The code demonstrates various techniques for data analysis, data cleaning, and visualization. The steps involved in the code are explained as follows:
-
Importing the necessary libraries such as pandas, numpy, matplotlib, seaborn, KMeans, apriori, and association_rules.
-
Loading the dataset (online_retail_II.csv) into a pandas dataframe using pd.read_csv() function.
-
Data Cleaning and Preparation:
• Dropping the missing values using dropna() method.
• Removing the negative quantity values using data[data.Quantity > 0].
• Converting the date to datetime format using pd.to_datetime().
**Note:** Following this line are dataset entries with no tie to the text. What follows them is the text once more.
Calculated properties

1. the reaction 2 Co(CH2CHCH2)(CO)3(g) + SiHCl3(g) → Co2Si(s) + C2H4(g) + 2 C2H2(g) + 6 CO(g) + 3 HCl(g): ωB97M(2) with measured sublimation enthalpies and rev-vdW-DF2's formation energy of the solid (remark: the same calculation in ωB97M-V missed its lab check) ΔH_298K for the reaction 12.56 eV
2. bare TiN(100), C atom (bonded to 3 H and C) of intact adsorbed BuSH, coverage 0.86 per nm²: RPBE ΔSCF on r2SCAN+rVV10 geometries (remark: its lab check passed, but had no case like this; the hole is probably overscreened in this small cell) C 1s core-electron binding energy (CEBE) from E_F on a scale anchored to one measured line 286.16 eV
3. excess Ga atom dissolved in OSG (SiCOH) with 1 methyl : 3 Si, charge state +1, ground-state site in each structural model, averaged over models: r2SCAN meta-GGA (remark: the glass is a bond-switching model) Bader charge of Ga 0.85 e, net spin moment 0 Bohr magnetons
4. amorphous-phase InGaZnO4, Zn atom (bonded to 4 O; 3.76 Å from the defect) at an O vacancy holding two H (charge +2; as one H on metal and a hydroxyl; the missing O was bonded to 3 In and 1 Ga; nearest metals In at 2.1 Å, In at 2.2 Å, Ga at 2.3 Å, In at 2.4 Å and Ga at 3.4 Å): r2SCAN meta-GGA (remark: such values missed their lab check; a learned potential made the glass) ⁶⁷Zn C_Q 22.8 MHz, asymmetry parameter η of the electric field gradient tensor 0.57
5. H-capped germanium (100)-(2×1) surface, one H on each atom of the dimers, reaction Ge-H* + Ge2H6 → Ge-GeH3* + GeH4, supercell area 1.28 nm², p_gas = 10 Pa: transition-state theory on ωB97M-V//r2SCAN+rVV10 (remark: r2SCAN+rVV10 missed its lab check on sticking probabilities; a lower path may exist; with estimated vibrations) lg(k/s⁻¹) for the reaction starting from the adsorbed state, 250 °C -13.7
6. amorphous Al2O3 with 7.2 OH per nm², reaction O-H* + Hf(NMe2)4 → O-Hf(NMe2)3* + HNMe2 (Hf(NMe2)4 = tetrakis(dimethylamido)hafnium) at a full inhibitor layer of acetic acid (bound by AcOH + OH* → C2H3O2* + H2O; 5.4 per nm²), 1.11 nm² cell: rev-vdW-DF2//r2SCAN+rVV10 (remark: not checked against measurements; a surface atom is drawn up, over an unknown barrier; one patch of a glass that a learned potential made; the reference layer relaxed to a lower form; the slab has a lower form) energy change of reaction from isolated reactants to adsorbed products 0.78 eV, energy of the separated products relative to the separated reactants 0.89 eV
7. LaSi2 (I4_1/amd), La_{i} defect, most stable open-site configuration found, dumbbells excluded: r2SCAN + dilute-defect thermodynamics (remark: not checked against measurements) effective formation energy at 300 °C in the stoichiometric crystal 7.99 eV, apparent activation energy of defect formation at 300 °C for a 0.2 at.% La excess 6.48 eV, apparent activation energy of defect formation at 300 °C for a 0.2 at.% Si excess 8.75 eV
8. CHNH* → CNH* + H* on Mo(110): optB88-vdW//rev-vdW-DF2 (remark: not checked against measurements) energy change of the surface reaction, each species adsorbed on its own -0.03 eV
9. the gas-phase oxidative addition CuCl + CH3OH → CuH(CH3O)Cl: ωB97X-D3(BJ) Hirshfeld partial charge on the Cu atom of the first reactant 0.42 e, bond distance d(O–H) (reactant 2, reacting bond) 0.96 angstrom, Mayer's bond order for the reacting oxygen-hydrogen bond in the second-listed reactant 0.98, Hirshfeld charge on O in the second reactant -0.26 e
10. gaseous TeI3, name: tellurium triiodide: ωB97X-D3(BJ) shortest central atom–ligand distance d(Te–I) 2.629 angstrom, maximum centre-to-ligand Te–I distance 2.761 angstrom, minimum I-Te-I angle 95 deg, largest ∠I–Te–I 143 deg
11. hydrogen interstitial defect in amorphous In-Sn-Zn oxide of metal composition In:Sn:Zn = 3:1:2, q = -1, H–Zn = 1.58 Å, H–In = 1.96 Å, nearest O at 2.49 Å from H: r2SCAN meta-GGA (remark: a learned potential made the glass; this method's wavenumbers just missed their lab check) highest harmonic wavenumber of H 1712 1/cm, Bader charge of H -0.41 e
12. amorphous In-Ga-Zn-O (In:Ga:Zn = 3:1:1), In atom (with a share of the trapped electrons; neighbours O at 2.01, 2.15, 2.17 and 2.36 Å; nearest metal Ga at 2.63 Å; 1.63 Å from the defect) at an O vacancy holding one H (charge -1; as H on metal; the missing O was bonded to 2 In and 2 Zn; nearest metals Ga at 1.6 Å, In at 1.6 Å, Zn at 2.1 Å, Ga at 3.2 Å and Zn at 3.4 Å): r2SCAN meta-GGA (remark: such values missed their lab check, which had only other elements; a learned potential made the glass; it may ionize in a larger cell; metals trap two of the electrons, and in HSE06 such forms are almost never as stable as charge +1) nuclear quadrupole interaction constant C_Q(¹¹⁵In) 201 MHz, asymmetry parameter η of the electric field gradient tensor 0.56
13. amorphous In-Ga mixed oxide with a molar In-to-Ga ratio of 1:1, mean spectrum of 8 random O atoms, quenched, defect-free, sample ID 3, 1 eV broadening applied, energy calibrant: measured ZnO peak: LAK with a full core hole on r2SCAN geometries (remark: not checked against measurements; a learned potential made the glass) O K-edge XANES peak height (absolute cross section, peak 1 of 3) 0.99 Mb, σ_peak (O K-edge, 2nd of 3 peaks) 0.79 Mb, O K-edge XANES intensity at the top of peak 3 of 3 (as a cross section) 0.67 Mb
14. single chromium atom on free-standing graphene with a divacancy whose 4 rim atoms alternate N, O, N, ...: HSE06+rVV10 on r2SCAN+rVV10 geometries (remark: the same calculation in r2SCAN+rVV10 missed its lab check) E_bind at the most favourable binding site, free-atom reference, positive when bound 3.70 eV, ΔE_min (ref. adatom on pristine sheet) -3.44 eV
15. Ni(CH2CHCH2)2* → Ni(CH2CHCH2)(CH2CHCH)* + H* on Ni(111): rev-vdW-DF2 (remark: this method missed its lab check; it probably has a faster way to split) activation energy from the adsorbed reactant 0.53 eV, E_TS − E(gas-phase reactant) -1.54 eV
16. short-circuited Pt(001)/PbTiO3(001)/Pt(001) capacitor with a tetragonal P4mm film, 17 cation-containing layers, PbO facing the electrodes, film at -1% equibiaxial strain, face-centred cubic Pt strained into registry with it, atomically abrupt, monodomain: r2SCAN+rVV10 (remark: not checked against measurements) internal electric field along the film normal (positive along the polarization) -1.2 MV/cm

DFT results

LAK on r2SCAN geometries gives an O atom (neighbours Zn at 1.84 Å (which has 3 O), Zn at 1.92 Å (4 O), Zn at 2.01 Å (4 O), Zn at 2.12 Å (5 O); 2.83 Å from the defect) at an O vacancy (charge +2; the missing O was bonded to 2 In and 1 Zn; nearest metals In at 2.3 Å, Zn at 2.3 Å, In at 2.7 Å, Zn at 2.8 Å and Zn at 2.9 Å) in amorphous InZnO_x (In/Zn = 1/3) (remark: such values missed their lab check; a learned potential made the glass) a ¹⁷O quadrupolar coupling constant C_Q of 2.55 MHz and a quadrupolar asymmetry of 0.16. r2SCAN predicts that an O atom (neighbours Ga at 1.86 Å (which has 4 O), Zn at 2.01 Å (4 O), Zn at 2.01 Å (4 O), Zn at 2.18 Å (4 O); 2.73 Å from the defect) at an O vacancy (charge +2; the missing O was bonded to 4 Zn; nearest metals Zn at 2.1 Å, Zn at 2.4 Å, Zn at 2.5 Å, Zn at 2.9 Å and Ga at 3.0 Å) in amorphous GaZnO_x (Ga/Zn = 1/2) (remark: such values missed their lab check; a learned potential made the glass; includes a lasting rearrangement of the glass; the sign means little, as η is near 1) has a ¹⁷O quadrupolar coupling constant C_Q of 2.69 MHz and a quadrupolar asymmetry of 0.93. LAK on r2SCAN geometries gives an O atom (bonded to 1 In, 1 Ga and 2 Zn; 3.75 Å from the defect) at interstitial H (charge -1; as a hydroxyl; nearest metals Ga at 2.4 Å, Ga at 2.6 Å, Zn at 2.6 Å, In at 2.7 Å and In at 2.8 Å) in amorphous oxide with a metal composition of In:Ga:Zn = 5:1:3 (remark: such values missed their lab check; a learned potential made the glass; it may ionize in a larger cell; metals trap two of the electrons, and in HSE06 such forms are almost never as stable as charge +1; includes a lasting rearrangement of the glass) a ¹⁷O quadrupolar coupling constant C_Q of -2.37 MHz. r2SCAN with semicore states gives an O atom (bonded to 3 In and 1 Ga at 1.84 to 2.34 Å) in amorphous InGaZnO4 of low density (5.24 g/cm³) (defect-free, quenched sample 8) (remark: such values missed their lab check; a learned potential made the glass) a ¹⁷O quadrupolar coupling constant C_Q of -2.21 MHz. r2SCAN predicts that an O atom (neighbours Ga at 1.86 Å (which has 4 O), Ga at 1.97 Å (5 O), In at 2.11 Å (6 O); 2.4 Å from the defect) at an O vacancy (charge 0; the missing O was bonded to 2 Ga and 1 Zn; nearest metals Zn at 1.5 Å, Ga at 1.6 Å, Ga at 2.3 Å, Ga at 2.5 Å and Ga at 3.4 Å) in amorphous oxide with a metal composition of In:Ga:Zn = 2:1:1 (remark: such values missed their lab check; a learned potential made the glass) has a ¹⁷O quadrupolar coupling constant C_Q of 4.94 MHz and a quadrupolar asymmetry of 0.59. HSE06 on r2SCAN geometries predicts that an O atom (bonded to 1 In and 2 Ga; 2.61 Å from the defect) at an O vacancy (charge 0; the missing O was bonded to 2 Ga and 1 Zn; nearest metals Ga at 1.4 Å, Ga at 1.4 Å, Zn at 2.1 Å, In at 3.1 Å and Zn at 3.2 Å) in amorphous oxide with a metal composition of In:Ga:Zn = 1:1:2 (remark: such values missed their lab check; a learned potential made the glass) has a ¹⁷O quadrupolar coupling constant C_Q of 6.29 MHz. HSE06 on r2SCAN geometries gives an O atom (neighbours Ga at 1.87 Å (which has 5 O), Zn at 1.97 Å (4 O), In at 2.11 Å (6 O); 3.07 Å from the defect) at an O vacancy (charge 0; the missing O was bonded to 1 In, 1 Ga and 1 Zn; nearest metals In at 1.4 Å, Zn at 1.9 Å, Zn at 2.7 Å, Ga at 3.1 Å and In at 3.4 Å) in amorphous oxide with a metal composition of In:Ga:Zn = 4:2:3 (remark: such values missed their lab check; a learned potential made the glass) a ¹⁷O quadrupolar coupling constant C_Q of 3.69 MHz and a quadrupolar asymmetry of 0.53. LAK on r2SCAN geometries predicts that an O atom (bonded to 2 In and 1 Ga at 1.83 to 2.11 Å) in amorphous In-Ga-Zn oxide (In:Ga:Zn = 2:3:1) (defect-free, quenched sample 2) (remark: such values missed their lab check; a learned potential made the glass) has a ¹⁷O quadrupolar coupling constant C_Q of 5.17 MHz. LAK on r2SCAN geometries predicts that an O atom (bonded to 2 In and 1 Zn; 3.47 Å from the defect) at an O vacancy holding one H (charge -1; as H on metal; the missing O was bonded to 2 In and 1 Zn; nearest metals In at 1.6 Å, In at 2.1 Å, In at 2.2 Å, Zn at 2.6 Å and Zn at 3.1 Å) in amorphous oxide with a metal composition of In:Ga:Zn = 3:1:1 (remark: such values missed their lab check; a learned potential made the glass; it may ionize in a larger cell; metals trap two of the electrons, and in HSE06 such forms are almost never as stable as charge +1; the sign means little, as η is near 1) has a ¹⁷O quadrupolar coupling constant C_Q of 3.40 MHz. HSE06 on r2SCAN geometries gives an O atom (bonded to 1 Ga and 2 Zn; 3.49 Å from the defect) at interstitial H (charge -1; as a hydroxyl; nearest metals Ga at 2.5 Å, Ga at 2.5 Å, Zn at 2.9 Å, Ga at 3.0 Å and Ga at 3.2 Å) in amorphous GaZnO_x (Ga/Zn = 2/1) (remark: such values missed their lab check; a learned potential made the glass; metals trap two of the electrons, and in HSE06 such forms are almost never as stable as charge +1; includes a lasting rearrangement of the glass; the sign means little, as η is near 1) a ¹⁷O quadrupolar coupling constant C_Q of 4.49 MHz. r2SCAN gives an O atom (bonded to 3 Ga at 1.84 to 1.94 Å) (the 2nd highest in coupling of 3 such) in amorphous GaZnO_x (Ga/Zn = 5/1) (quenched structure 1, no defects) (remark: such values missed their lab check; a learned potential made the glass) a ¹⁷O quadrupolar coupling constant C_Q of 6.11 MHz and a quadrupolar asymmetry of 0.81. r2SCAN gives an O atom (bonded to 1 In, 2 Ga and 1 Zn; 2.97 Å from the defect) at interstitial H (charge -1; as a hydroxyl; nearest metals Zn at 2.4 Å, In at 2.7 Å, In at 2.8 Å, Ga at 2.9 Å and In at 3.1 Å) in amorphous oxide with a metal composition of In:Ga:Zn = 2:2:1 (remark: such values missed their lab check; a learned potential made the glass; metals trap two of the electrons, and in HSE06 such forms are almost never as stable as charge +1) a ¹⁷O quadrupolar coupling constant C_Q of -2.55 MHz and a quadrupolar asymmetry of 0.73. LAK on r2SCAN geometries gives an O atom (bonded to 3 Ga at 1.80 to 2.03 Å) in a-Ga2O3 (quenched structure 1, no defects) (remark: such values missed their lab check; a learned potential made the glass; the sign means little, as η is near 1) a ¹⁷O quadrupolar coupling constant C_Q of -2.91 MHz. HSE06 on r2SCAN geometries gives an O atom (bonded to 2 Ga and 1 Zn; 3.28 Å from the defect) at interstitial H (charge -1; as a hydroxyl; nearest metals Ga at 2.4 Å, In at 2.4 Å, Ga at 2.6 Å, Ga at 2.7 Å and Ga at 3.3 Å) in amorphous oxide with a metal composition of In:Ga:Zn = 1:4:1 (remark: such values missed their lab check; a learned potential made the glass; metals trap two of the electrons, and in HSE06 such forms are almost never as stable as charge +1; includes a lasting rearrangement of the glass; the sign means little, as η is near 1) a ¹⁷O quadrupolar coupling constant C_Q of -3.53 MHz. HSE06 on r2SCAN geometries predicts that an O atom (bonded to 2 Ga and 1 Zn at 1.84 to 1.95 Å) (the lower in coupling of 2 such) in amorphous GaZnO_x (Ga/Zn = 1/1) (quenched structure 2, no defects) (remark: such values missed their lab check; a learned potential made the glass) has a ¹⁷O quadrupolar coupling constant C_Q of 4.98 MHz. LAK on r2SCAN geometries predicts that an O atom (bonded to 3 Zn; 3.00 Å from the defect) at an O vacancy holding one H (charge +1; as H on metal; the missing O was bonded to 1 In, 2 Ga and 1 Zn; nearest metals Zn at 1.9 Å, In at 2.0 Å, Ga at 2.4 Å, Ga at 2.9 Å and Ga at 3.2 Å) in amorphous oxide with a metal composition of In:Ga:Zn = 1:2:1 (remark: such values missed their lab check; a learned potential made the glass; includes a lasting rearrangement of the glass) has a ¹⁷O quadrupolar coupling constant C_Q of 3.04 MHz.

According to r²SCAN, triclinic Be$_2$Al$_4$GeSiN$_8$ in No. 1 has a ρ of 3.66 g/cc, a formation energy ΔE$_{cp}$ relative to the most competing phases of 22 meV/atom and a cohesive energy of 5.63 eV per atom.
At the r²SCAN level, orthorhombic Ti$_2$FeCoSi in No. 44 shows a ρ of 5.85 g/cc, a formation energy ΔE$_{cp}$ relative to the most competing phases of 210 meV/atom, a cohesive energy of 5.06 eV per atom and a DOS at the Fermi level of 0.75 per eV per atom.
At the r²SCAN level, monoclinic Ag$_2$BeF$_6$ in No. 13 shows a ρ of 5.06 g/cc, a formation energy ΔE$_{cp}$ relative to the most competing phases of 77 meV/atom and a cohesive energy of 3.62 eV per atom.
According to r²SCAN+rVV10, Sc2TiO5 in Pmmn has a ρ of 3.66 g/cc and a cohesive energy of 7.11 eV per atom.
According to r²SCAN+rVV10, CoZnPF in Cmc21 has a ρ of 5.98 g/cc, a formation energy ΔE$_{cp}$ relative to the most competing phases of 128 meV/atom, a cohesive energy of 3.90 eV per atom and a DOS at the Fermi level of 0.24 per eV per atom.
According to r²SCAN, Co3Si5 in P-6m2 has a ρ of 5.16 g/cc, a formation energy ΔE$_{cp}$ relative to the most competing phases of 180 meV/atom, a cohesive energy of 4.93 eV per atom and a DOS at the Fermi level of 0.43 per eV per atom.
According to optB86b-vdW, monoclinic Be$_2$PdBr$_4$Cl$_2$ in No. 12 has a ρ of 3.71 g/cc and a formation energy ΔE$_{cp}$ relative to the most competing phases of 20 meV/atom.
At the r²SCAN level, triclinic HgSiSF$_6$ in No. 2 shows a ρ of 5.04 g/cc and a cohesive energy of 3.84 eV per atom.
At the r²SCAN level, NaIn2Bi in P4/mmm shows a ρ of 7.10 g/cc, a formation energy ΔE$_{cp}$ relative to the most competing phases of 68 meV/atom, a cohesive energy of 2.21 eV per atom and a DOS at the Fermi level of 0.44 per eV per atom.
At the r²SCAN+rVV10 level, rhombohedral arsenic(III) fluoride in No. 160 shows a ρ of 3.42 g/cc and a cohesive energy of 3.69 eV per atom.
According to r²SCAN+rVV10, MoSe in P63/m has a ρ of 6.39 g/cc, a formation energy ΔE$_{cp}$ relative to the most competing phases of 94 meV/atom, a cohesive energy of 4.82 eV per atom and a DOS at the Fermi level of 0.54 per eV per atom.
At the r²SCAN level, monoclinic SrCoMoN$_3$ in No. 11 shows a ρ of 5.58 g/cc, a formation energy ΔE$_{cp}$ relative to the most competing phases of 105 meV/atom, a cohesive energy of 4.99 eV per atom and a DOS at the Fermi level of 0.28 per eV per atom.
At the r²SCAN+rVV10 level, triclinic GaSnTaO$_6$ in No. 2 shows a ρ of 7.85 g/cc and a cohesive energy of 6.02 eV per atom.
At the r²SCAN+U level, tetragonal Y$_2$Cu$_2$O$_5$ in No. 141 shows a ρ of 5.27 g/cc and a formation energy ΔE$_{cp}$ relative to the most competing phases of 274 meV/atom.
At the r²SCAN level, orthorhombic YAl$_2$N$_3$ in No. 36 shows a ρ of 4.12 g/cc, a formation energy ΔE$_{cp}$ relative to the most competing phases of 99 meV/atom and a cohesive energy of 5.92 eV per atom.
According to r²SCAN, cubic V$_6$SnSb in No. 200 has a ρ of 7.61 g/cc, a formation energy ΔE$_{cp}$ relative to the most competing phases of 16 meV/atom, a cohesive energy of 4.43 eV per atom and a DOS at the Fermi level of 0.87 per eV per atom.
According to r²SCAN+rVV10, BiSbSe3 in P21/m has a ρ of 6.42 g/cc, a formation energy ΔE$_{cp}$ relative to the most competing phases of 34 meV/atom and a cohesive energy of 3.02 eV per atom.
At the r²SCAN+rVV10 level, tetragonal magnesium carbodiimide in No. 122 shows a ρ of 1.98 g/cc, a formation energy ΔE$_{cp}$ relative to the most competing phases of 113 meV/atom and a cohesive energy of 5.46 eV per atom.
At the r²SCAN level, monoclinic CaAl$_5$P$_3$ in No. 11 shows a ρ of 2.38 g/cc, a cohesive energy of 3.94 eV per atom and a DOS at the Fermi level of 0.149 per eV per atom.
At the r²SCAN level, trigonal AuGaZrO$_4$ in No. 157 shows a ρ of 7.97 g/cc, a formation energy ΔE$_{cp}$ relative to the most competing phases of 103 meV/atom and a cohesive energy of 5.59 eV per atom.
According to r²SCAN+U, CuB2O4 in I-42d has a ρ of 4.00 g/cc and a formation energy ΔE$_{cp}$ relative to the most competing phases of -53 meV/atom. As measured, it has a density of 3.86 g/cm³ (powder).
According to r²SCAN, trigonal Li$_3$LaAs$_2$ in No. 164 has a ρ of 4.44 g/cc, a formation energy ΔE$_{cp}$ relative to the most competing phases of -19 meV/atom and a cohesive energy of 3.58 eV per atom.
According to r²SCAN, tetragonal Ca$_2$CuSe$_3$ in No. 129 has a ρ of 4.22 g/cc, a formation energy ΔE$_{cp}$ relative to the most competing phases of 89 meV/atom, a cohesive energy of 4.14 eV per atom and a DOS at the Fermi level of 0.44 per eV per atom.
At the r²SCAN level, HfGe3 in I4/mmm shows a ρ of 9.10 g/cc, a formation energy ΔE$_{cp}$ relative to the most competing phases of 304 meV/atom, a cohesive energy of 4.56 eV per atom and a DOS at the Fermi level of 0.47 per eV per atom.
At the HSE06 level, triclinic Pr$_2$MgCrO$_6$ in No. 2 shows a ρ of 6.54 g/cc and a formation energy ΔE$_{cp}$ relative to the most competing phases of 3 meV/atom.
According to r²SCAN, orthorhombic K$_2$AgO(NO$_3$) in No. 29 has a ρ of 3.24 g/cc, a formation energy ΔE$_{cp}$ relative to the most competing phases of 65 meV/atom and a cohesive energy of 3.50 eV per atom.
At the r²SCAN+U level, monoclinic Y$_2$Mn$_2$O$_5$ in No. 12 shows a ρ of 4.62 g/cc and a formation energy ΔE$_{cp}$ relative to the most competing phases of 88 meV/atom.
According to r²SCAN, triclinic Tl$_2$Ba$_2$GeSe$_5$ in No. 2 has a ρ of 5.96 g/cc, a formation energy ΔE$_{cp}$ relative to the most competing phases of 6 meV/atom and a cohesive energy of 3.72 eV per atom.
According to r²SCAN, cubic Ba$_3$Y$_2$Ir$_2$O$_{12}$ in No. 224 has a ρ of 6.77 g/cc, a formation energy ΔE$_{cp}$ relative to the most competing phases of 24 meV/atom and a cohesive energy of 5.71 eV per atom.
At the r²SCAN level, orthorhombic MgVSiO$_4$ in No. 62 shows a ρ of 3.75 g/cc, a formation energy ΔE$_{cp}$ relative to the most competing phases of 11 meV/atom and a cohesive energy of 6.04 eV per atom.
At the r²SCAN+U level, monoclinic dimanganese trioxide in No. 15 shows a ρ of 5.09 g/cc. In experiments on Mn2O3 (phase not stated), the density is 4.89 g/cm³ (298 K).
According to r²SCAN+rVV10, monoclinic NbCO$_4$ in No. 14 has a ρ of 3.58 g/cc, a formation energy ΔE$_{cp}$ relative to the most competing phases of 64 meV/atom and a cohesive energy of 6.48 eV per atom.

• Calculating the total price using the product of the quantity and price and assigning it to a new column TotalPrice.
-
Exploratory Data Analysis:
• Creating a bar chart to visualize the top 10 selling products by revenue using the groupby() and agg() methods.
• Creating a line chart to visualize the sales trend over time by category.
-
Customer Segmentation using K-means Clustering:
• Grouping the data by customer ID and calculating the total price and unique invoice values using the groupby() method.
• Extracting the TotalPrice and Invoice columns and converting them to a numpy array.
• Implementing K-means clustering algorithm with 3 clusters using the KMeans() method.
• Assigning the cluster labels to the customers and creating a scatterplot to visualize the customer segments.
-
Association Rule Mining:
• Grouping the data by invoice and description and summing the quantities of the items purchased using groupby() method.
• Unstacking the data and filling the missing values with zero.
• Applying apriori algorithm on the basket of items with a minimum support of 0.05.
• Applying association rules on the frequent items with a minimum threshold of 1 and sorting the rules based on their lift values.
-
Data Visualization:
• Displaying the charts using plt.show() method.
This code can be used as an example to analyze similar datasets and demonstrate various techniques for data analysis and visualization.